The show’s most crucial story line belongs to Jackson’s Peter Bishop. “Eventually, he’s going to learn where he really comes from, and everything is going to blow up,” says Jackson. He adds that his character will be getting a heroic makeover in season 2; it’s a project that the writers couldn’t address in season 1 because of the other kinks they were working out. “Season 1 never figured out the question, What’s Peter’s function as a member of this team?” says Jackson. Season 2 will tackle that immediately.
The premiere also hints at romantic potential between Peter and Olivia (Anna Torv), even though both Torv and Jackson hope it’s not the case. “I see Peter and Olivia more as a brother and sister with a truly bizarre father figure – three broken people, coming together as a dysfunctional family,” says Jackson. Adds Torv, “I hope they don’t put us together. That would be so conventional. What’s interesting about this show is that in many ways, Olivia has the masculine role, and the two guys are the women. She carries the gun, they sit around and talk. I think that’s pretty cool.”

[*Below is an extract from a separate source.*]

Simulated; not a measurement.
{"formula": "CuInS2", "space_group": "I-42d", "property": "relaxed structure and ground state", "method": {"name": "r²SCAN", "program": "dft", "in_general": "The crystal is relaxed with density functional theory in a plane-wave PAW code, using r²SCAN, a meta-GGA functional, with spin. DFT starts from a learned potential's guess (PET-MAD or PET-OMat) where that lies near the starting structure, and from the starting structure too where the guess goes far. A few collinear magnetic orders are tried wherever a moment survives, and the relaxation keeps the starting symmetry unless such an order lowers it. All this is at 0 K, for perfectly ordered crystals, without zero-point energy, spin–orbit coupling, a Hubbard U or long-range dispersion forces."}, "values": {"volume_Å3_per_atom": 21.21, "density_g_per_cm3": 4.75, "formation_energy_eV_per_atom": -0.64, "cohesive_energy_eV_per_atom": 3.69, "band_gap_eV": 0.36, "least_direct_gap_eV": 0.36, "magnetic_order": "none"}, "structure": {"cell": {"a": 5.521, "c": 11.132}, "sites": [["Cu", "4a", 0, 0, 0], ["In", "4b", 0, 0, 0.5], ["S", "8d", 0.2217, 0.25, 0.125]], "relaxed_in": "r²SCAN", "starting_structure": "a measured one from the Crystallography Open Database", "before_relaxation": {"space_group": "I-42d", "cell": {"a": 5.523, "c": 11.12}, "sites": [["Cu", "4a", 0, 0, 0], ["In", "4b", 0, 0, 0.5], ["S", "8d", 0.214, 0.25, 0.125]]}}, "measured": ["Measured at an unlisted temperature: a = 5.523 Å and c = 11.120 Å (Brandt et al., Solid State Communications, 1973; COD 9009929). The relaxed volume is the same. In the measured cell, the relaxed fractional coordinates put every atom within 0.05 Å of its measured place."], "notes_on_the_results": {"notes": ["Relaxed CuInS₂: space group I-42d, 8 atoms in the primitive cell, 21.21 Å³ per atom, 4.75 g/cm³", "Neighbours: Cu has 4 S at 2.31 Å [CuS₄ tetrahedron]. In has 4 S at 2.49 Å [InS₄ tetrahedron]. S has 2 Cu at 2.31 Å and 2 In at 2.49 Å. The shortest Cu–In distance is 3.90 Å, Cu–Cu 3.92 Å and In–In 3.92 Å.", "Formation energy: −0.640 eV per atom, from fcc Cu (space group Fm-3m), tetragonal In (space group I4/mmm) and orthorhombic S₈ (space group Fddd).", "Magnetism: no moments survive from a start with parallel spins.", "Band gap (r²SCAN): 0.36 eV, direct, at Γ."]}, "run_times": {"this_calculation": ["r²SCAN single point, 5 runs (8 atoms): from 7 s (75 k-points, spin-polarised, light settings) to 14 s (75 k-points, spin-polarised) on 4 vCPUs, summing to 49 s.", "r²SCAN relaxation (8 atoms, 147 k-points, 4 steps): 66 s on 4 vCPUs (Intel Xeon).", "r²SCAN single point with band energies, 2 runs (8 atoms, 147 k-points): 10 s (bands at 3 k-points) and 15 s (bands at 90 k-points) on 4 vCPUs.", "Together these used 9.3 vCPU-minutes."]}}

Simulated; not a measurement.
{"formula": "Ti5Os2", "space_group": "R-3m", "property": "Mössbauer parameters", "of": {"nucleus": "189Os"}, "method": {"name": "r²SCAN", "program": "dft", "known_error": "In our tests its isomer shifts missed 5 measured ones by 0.18 mm/s on average, of a range of 5.3."}, "notes": ["The parameters are for atoms at rest. They are calculated with harder PAW data than usual. Velocities are for the γ ray of 36.2 keV. The coupling is eQVzz, for the ground level's tabulated quadrupole moment Q of +860 mb (Stone, IAEA, INDC(NDS)-0833, 2021).", "The isomer shift is against a source of ¹⁸⁹Ir, from the density at the nucleus by a straight line that is fitted to the measured shifts of 5 sites. So few sites, none of them in an alloy, make the known error itself unsure, and three of them are complex ions, which we calculated in salts of our own choice. We haven't compared this nucleus's calculated couplings with measured ones.", "Spin–orbit coupling is left out, which can move the gradients at and beside Os. In our tests it moved some heavy elements' by next to nothing, and Bi's in Bi₂Se₃ by over half."], "caution": "Some of these results are doubtful; see the notes after them.", "values": {"sites": {"Os": {"isomer_shift_mm_per_s": -1.41}}}, "structure": {"cell": {"a": 4.416, "c": 19.259}, "sites": [["Ti", "3a", 0, 0, 0], ["Ti", "6c", 0, 0, 0.1541], ["Ti", "6c", 0, 0, 0.4251], ["Os", "6c", 0, 0, 0.286]], "relaxed_in": "r²SCAN", "starting_structure": "a guess, made by putting other elements into another crystal's structure, and relaxing or resizing it with learned potentials"}, "ground_state": {"method": "r²SCAN", "program": "dft", "energy_above_hull_meV_per_atom": 0, "magnetic_order": "none"}, "notes_on_the_results": {"notes": ["At Os, a coarser mesh of k-points changes the quadrupole coupling by 0.02 mm/s.", "By Löwdin's projections, Os's d orbitals hold 7.12 electrons, and dxy + dx²−y² − (dxz + dyz)/2 − dz² is 0.00, with z along the axis of Vzz. These counts move charge from anions to cations, so they compare only between sites with like neighbours, and to about 0.03 electron. A positive imbalance makes Vzz more positive, but uneven p orbitals, which aren't counted, often outweigh it."]}, "run_times": {"this_property": ["r²SCAN single point with electric field gradients (7 atoms, 4,000 k-points, 800 eV cutoff): 12 s on 16 vCPUs (AMD EPYC).", "r²SCAN single point with electric field gradients (7 atoms, 2,048 k-points, 800 eV cutoff): 64 s on 4 vCPUs (Intel Xeon).", "r²SCAN single point (7 atoms, 864 k-points): 24 s on 4 vCPUs (Intel Xeon).", "Together these used 9.1 vCPU-minutes."]}}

In the midst of its creative surge, Fringe strives to be considered a hit. Not a niche hit, not a cult hit, just a hit. “There is an agreement here that we are seeking excellence,” says actor John Noble. “When things are ‘just okay,’ we don’t feel like we got away with something – we take it personally….If we can hold our own on Thursdays, it’ll say that we’re not some misplaced Friday-night science-fiction show – we’re mainstream entertainment.”